Peele anchors the story around Adelaide Wilson (Nyong’o) who, as a child in 1986, wanders off from her parents during a family outing to the Santa Cruz Boardwalk and finds herself in a dark funhouse hall of mirrors called Vision Quest. While alone, young Adelaide (Madison Curry) discovers, to her horror that what seems at first to be her reflection is in fact a hostile doppelgänger of herself. She escapes, but she has no words to explain what she has seen, and no one, certainly, would understand or believe her if she did. Over the years, Adelaide tries to bury the memory, but when, as an adult, she returns to Santa Cruz with her own family, it becomes clear that her past will not let her go.
“I love making films that are terrifying but also fun,” Peele says. “Adelaide is a woman who has a trauma in her past that she has been dealing with throughout her life. She now has kids, a husband and sort of the perfect American family, but that trauma is still lingering in her subconscious. When she comes back with her family to the house she grew up in, she’s returning to the location of her original trauma. She starts to sense that something is wrong.
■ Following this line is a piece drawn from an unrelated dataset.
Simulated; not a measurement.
{"formula": "YbBr3", "space_group": "C2/m", "property": "altermagnetism and spin splitting", "method": {"name": "r²SCAN+rVV10", "program": "dft", "known_error": "Its classing of a given order agreed with a second analysis for all 137 antiferromagnets in our tests, so it is as sure as the calculated order and structure."}, "notes": ["These values belong to the calculated collinear order, which may well not be the real one, and another order would have others.", "The values leave out spin–orbit coupling.", "The remaining notes are on the crystal's structure and ground state.", "r²SCAN binds trivalent Yb too weakly, by about 0.6 eV for each Yb atom beyond its usual error, and divalent YbCl₂ by 0.4, in our tests against measurement. It also puts Yb's filled 4f levels too high, which narrows the gap of a compound of divalent Yb or closes it.", "The ground state's two gaps alone don't show whether spin–orbit coupling has inverted the bands.", "Beside the open 4f shell of trivalent Ce, Eu or Yb, the gap in r²SCAN+rVV10 usually opens at the 4f levels, and was 4 to 8 times too narrow in our tests on five oxides.", "With spin–orbit coupling a gap in r²SCAN+rVV10 is usually too narrow, unless the bands are inverted, so it needn't be nearer the real one than the gap without.", "r²SCAN+rVV10 can choose the wrong magnetic order, or give one to a crystal that really has none."], "caution": "The crystal's structure or ground state is in some doubt; see the notes after the results.", "structure": {"cell": {"a": 7.006, "b": 12.118, "c": 6.613, "beta": 110.62}, "sites": [["Yb", "4g", 0, 0.1662, 0], ["Br", "4i", 0.2364, 0, 0.2511], ["Br", "8j", 0.247, 0.1715, 0.7543]], "relaxed_in": "r²SCAN+rVV10", "starting_structure": "a guess, made by putting other elements into another crystal's structure, and relaxing or resizing it with learned potentials"}, "values": {"is_altermagnet": false, "largest_spin_moment_within_a_sphere_μB": 0.79}, "ground_state": {"method": "r²SCAN+rVV10", "program": "dft", "energy_above_hull_meV_per_atom": 0, "magnetic_order": "antiferromagnetic", "kind_of_order_is_decided_in_this_method": false}, "notes_on_the_results": {"notes": ["In the calculated order, spins are opposed in all of the Yb–Yb pairs at 4.03 Å and in all at 4.05 Å. The real crystal's pattern can be another.", "It isn't an altermagnet, since an inversion takes one spin's atoms to the other's, which makes the two spins' bands the same at every k-point. None of the orders that were searched is one.", "The remaining notes are on the crystal's structure and ground state.", "The magnetic order is undecided, since the states that were compared may fill their orbitals differently."]}}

That nightmare she had so many years ago is coming back, and it’s coming back for her family.”
Credits
The film’s director of photography is Michael Gioulakis (Glass), the production designer is Ruth De Jong (Manchester by the Sea) and the costume designer is Kym Barrett (The Matrix). Us is edited by Nicholas Monsour (Keanu), with music by Michael Abels (Get Out).
Us is produced by Jordan Peele, Sean McKittrick (Get Out, BlacKkKlansman), Jason Blum (Get Out, Halloween, The Purge series) and Ian Cooper, the creative director for Peele’s Monkeypaw Productions.
The film’s executive producers are Daniel Lupi (Lincoln) and Beatriz Sequeira(co-producer, Get Out).
The film is written and directed by Peele. Us is the first solo production for Peele’s Monkeypaw Productions.